DERRICK et al. v. CITY COUNCIL OF AUGUSTA et al.
    No. 10546.
    Circuit Court of Appeals, Fifth Circuit.
    Oct. 20, 1943.
    Rehearing Denied Dec. 3, 1943.
    Benj. E. Pierce and Wallace B. Pierce, both of Augusta, Ga., for appellants.
    F. Frederick Kennedy and C. Wesley Killebrew, both of Augusta, Ga., for appel-lees.
    Before SIBLEY, HUTCHESON, and McCORD, Circuit Judges.
   HUTCHESON, Circuit Judge.

Plaintiffs-appellants, Grover L. Derrick and twenty others, owners and operators of taxicabs, are engaged in the business of carrying passengers from points in the City of Augusta, Georgia, to points in the State of South Carolina.
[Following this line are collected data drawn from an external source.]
Relaxed structures: Sc2Cu3Ga

In Sc2Cu3Ga, one Ga atom in 4 was replaced by Al or Cd. All runs used one cell of 24 atoms, in which the atoms and the lattice relaxed.

Sc2Cu3Ga (R-3m), relaxed in N12 (VASP):
{"group": "R-3m", "cell": {"a": 5.068, "c": 12.312}, "sites": [["Cu", "9d", 0, 0.5, 0.5], ["Ga", "3a", 0, 0, 0], ["Sc", "6c", 0, 0, 0.3744]]}

Al substituting for Ga in Sc2Cu3Ga (R-3m), 1 in 4, relaxed in r2SCAN (our DFT code):
{"group": "R-3m", "cell": {"a": 10.183, "c": 12.264}, "sites": [["Al", "3a", 0, 0, 0], ["Cu", "18g", 0, 0.2497, 0.5], ["Cu", "18h", 0.0835, 0.1669, 0.1653], ["Ga", "9e", 0, 0.5, 0], ["Sc", "6c", 0, 0, 0.3752], ["Sc", "18h", 0.0025, 0.5013, 0.3745]]}

Al substituting for Ga in Sc2Cu3Ga (R-3m), 1 in 4, relaxed in PBEsol (our DFT code):
{"group": "R-3m", "cell": {"a": 10.112, "c": 12.203}, "sites": [["Al", "3a", 0, 0, 0], ["Cu", "18g", 0, 0.2498, 0.5], ["Cu", "18h", 0.0834, 0.1669, 0.1655], ["Ga", "9e", 0, 0.5, 0], ["Sc", "6c", 0, 0, 0.3757], ["Sc", "18h", 0.003, 0.5015, 0.3745]]}

Al substituting for Ga in Sc2Cu3Ga (R-3m), 1 in 4, relaxed in N12 (VASP):
{"group": "R-3m", "cell": {"a": 10.157, "c": 12.3}, "sites": [["Al", "3a", 0, 0, 0], ["Cu", "18g", 0, 0.25, 0.5], ["Cu", "18h", 0.0832, 0.1663, 0.1656], ["Ga", "9e", 0, 0.5, 0], ["Sc", "6c", 0, 0, 0.376], ["Sc", "18h", 0.0043, 0.5022, 0.3741]]}

Al substituting for Ga in Sc2Cu3Ga (R-3m), 1 in 4, relaxed in HSE06 (our DFT code):
{"group": "R-3m", "cell": {"a": 10.293, "c": 12.353}, "sites": [["Al", "3a", 0, 0, 0], ["Cu", "18g", 0, 0.2498, 0.5], ["Cu", "18h", 0.0834, 0.1667, 0.1654], ["Ga", "9e", 0, 0.5, 0], ["Sc", "6c", 0, 0, 0.3742], ["Sc", "18h", 0.0022, 0.5011, 0.3736]]}

Cd substituting for Ga in Sc2Cu3Ga (R-3m), 1 in 4, relaxed in r2SCAN (our DFT code):
{"group": "R-3m", "cell": {"a": 10.212, "c": 12.415}, "sites": [["Cd", "3a", 0, 0, 0], ["Cu", "18g", 0, 0.2499, 0.5], ["Cu", "18h", 0.084, 0.168, 0.1722], ["Ga", "9e", 0, 0.5, 0], ["Sc", "6c", 0, 0, 0.3776], ["Sc", "18h", 0.0058, 0.5029, 0.3751]]}

Cd substituting for Ga in Sc2Cu3Ga (R-3m), 1 in 4, relaxed in PBEsol (our DFT code):
{"group": "R-3m", "cell": {"a": 10.137, "c": 12.352}, "sites": [["Cd", "3a", 0, 0, 0], ["Cu", "18g", 0, 0.2499, 0.5], ["Cu", "18h", 0.0839, 0.1677, 0.1723], ["Ga", "9e", 0, 0.5, 0], ["Sc", "6c", 0, 0, 0.3778], ["Sc", "18h", 0.0057, 0.5029, 0.3751]]}

Cd substituting for Ga in Sc2Cu3Ga (R-3m), 1 in 4, relaxed in N12 (VASP):
{"group": "R-3m", "cell": {"a": 10.189, "c": 12.445}, "sites": [["Cd", "3a", 0, 0, 0], ["Cu", "18g", 0, 0.2497, 0.5], ["Cu", "18h", 0.084, 0.168, 0.1723], ["Ga", "9e", 0, 0.5, 0], ["Sc", "6c", 0, 0, 0.3775], ["Sc", "18h", 0.0065, 0.5033, 0.3742]]}

Cd substituting for Ga in Sc2Cu3Ga (R-3m), 1 in 4, relaxed in HSE06 (our DFT code):
{"group": "R-3m", "cell": {"a": 10.322, "c": 12.526}, "sites": [["Cd", "3a", 0, 0, 0], ["Cu", "18g", 0, 0.2498, 0.5], ["Cu", "18h", 0.084, 0.168, 0.1722], ["Ga", "9e", 0, 0.5, 0], ["Sc", "6c", 0, 0, 0.3768], ["Sc", "18h", 0.0059, 0.5029, 0.3741]]}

Alleging that an ordinance of the City Council of Augusta, which purported to regulate the operation of motor •common carriers upon the streets of that city, particularly as it affected operations on Broad Street, was in terms violative of Art. 1, Sec. 4, Par. 1, of the Constitution of the State of Georgia, and of Art. 1, Sec. 8, cl. 3, of the Constitution of the United States, and that both in terms and in discriminatory enforcement, it was violative of the 14th Amendment, plaintiffs brought their suit to enjoin its enforcement against them.

Defendants-appellees, the City Council of Augusta et al., denied plaintiffs’ allegations, and, pleading affirmatively, alleged: that the provisions of the ordinance complained of were enacted wtih the view of relieving congestion of motor vehicles on Broad Street, the main retail street of the city, and increasing traffic safety; that the provisions neither in their terms nor in their enforcement operated discriminatorily; and that they represented the legitimate exercise of the regulatory power of the city council in the removal of hazards from the operation of motor vehicles and the relief of traffic congestion on said street.

There was offered in evidence: testimony of Derrick with an agreement that the other plaintiffs would testify to. the same effect; a stipulation that the record, made in a previous injunction suit brought by some of these plaintiffs and others against the enforcement of the ordinance would be regarded as offered in evidence; and there was testimony of several witnesses on defendants’ behalf.

The district judge, upon findings of fact fully supported by the record that the ordinance was not arbitrary or unreasonable, but that it bore a reasonable relation to regulation of traffic upon the city’s streets, and, that there was no evidence in the record showing any discriminatory enforcement of it, found against pláintiffs and denied them the injunctive relief they prayed for. In addition he found that the issues presented had been • adjudicated in the earlier suit brought for the same relief. In connection with his denial of the injunction in that suit, the district judge filed a careful and thoughtful opinion comprehensively discussing and correctly disposing of all of the objections to the ordinance on which plaintiffs in this suit rely for their relief. We refer to and adopt that opinion as a correct statement of the facts and of the principles controlling here. For though appellants do insist that the evidence supports their claim that the ordinance was being discriminatorily enforced, the district judge’s findings that it was not finds ample, indeed overwhelming, support in the evidence.

The judgment was right. It is affirmed. 
      
       Lowe et al. v. City Council of Augusta, D.C., 45 F.Supp. 143.